Growing up with a textbook narcissist for a parent means waiting. It means waiting to be heard, waiting to be understood, always waiting for some sort of resolution. It means that they come and go when they please. Sometimes it means that they don’t come back.
I am here to tell you: They didn’t leave because of you. They didn’t leave because of the way you talk. They do not hear. They didn’t leave because you didn’t make the team. They didn’t stay away because you dyed your hair. They left because there is something missing in them – where you see lack of love there is simply lack. Lack of thought, lack of consideration. They love you, but they don’t know you. A narcissist does not care enough to know.

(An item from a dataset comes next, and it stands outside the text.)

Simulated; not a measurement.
{"formula": "KCaBO3", "space_group": "P6_3/mmc", "property": "spin–orbit splittings at the band edges", "method": {"name": "r²SCAN with spin–orbit coupling", "program": "dft", "known_error": "In our tests on 11 semiconductors with no atom heavier than tellurium, r²SCAN's split-off energies were typically 5% under the measured ones (in Carrier and Wei, arXiv:cond-mat/0403409), while its gaps are usually too narrow, and its spin splittings have had only one test against measurement (Sakano et al., arXiv:1205.3005)."}, "notes": ["The bands, and so the gap, were made self-consistent with spin–orbit coupling, with no atom moved.", "The crystal has an inversion, which with time reversal keeps every level twofold, so no band's spins are split.", "The remaining notes are on the crystal's structure and ground state.", "The gap in r²SCAN is typically 20 to 30% too narrow, by our tests."], "values": {"r²SCAN_gap_without_the_coupling_eV": 4.09, "r²SCAN_gap_with_the_coupling_eV": 4.09, "valence_top_at": "Γ", "conduction_bottom_at": "Γ", "valence_spin_splitting_meV": 0, "valence_spin_splitting_coefficient_α_eV_Å": 0, "conduction_spin_splitting_meV": 0, "conduction_spin_splitting_coefficient_α_eV_Å": 0}, "structure": {"cell": {"a": 5.476, "c": 6.213}, "sites": [["K", "2c", "1/3", "2/3", 0.25], ["Ca", "2a", 0, 0, 0], ["B", "2d", "1/3", "2/3", 0.75], ["O", "6h", 0.8129, 0.6258, 0.25]], "relaxed_in": "r²SCAN", "starting_structure": "a calculated one from the Alexandria database"}, "ground_state": {"method": "r²SCAN", "program": "dft", "energy_above_hull_meV_per_atom": 0, "magnetic_order": "none"}, "notes_on_the_results": {"notes": ["Without the coupling, neither edge is a threefold level that lies clear of the other bands, so no split-off energy is given."]}, "run_times": {"this_property": ["r²SCAN+SOC single point with band energies (12 atoms, 100 k-points, with a search for the band edges over many further k-points): 13 s on 16 vCPUs (Intel Xeon)."]}}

Maybe he comes and goes, quick and blistering like summer itself. Maybe he is a whirlwind in a shiny black Mercedes. Or maybe she’s the kind who shows up an hour and a half late to take you to dinner. Or she’s the kind who wants you to come visit but is never there to visit in the first place. He’s your dad. She’s your mom.
Kind of.
How many hours have you spent wondering what you could have done to make them want to stay? Stop wasting those hours. You’ve spent enough time waiting for the dad who’s always late or the mom who never comes. Find the love they withhold elsewhere. In your friends. In yourself. In the one who is there for every birthday. Have a relationship on your terms, accept them for who they are and accept that it is not your fault. I have made peace with the fact that my father doesn’t know me, and probably never will. And even though sometimes it still hurts when he forgets I’m here, that I’m even speaking, I know now that it’s not because what I’m saying isn’t worth hearing.
Now I let him call me, but I don’t wait by the phone, because if there is one thing I’ve learned from waiting, it’s that I’d rather not.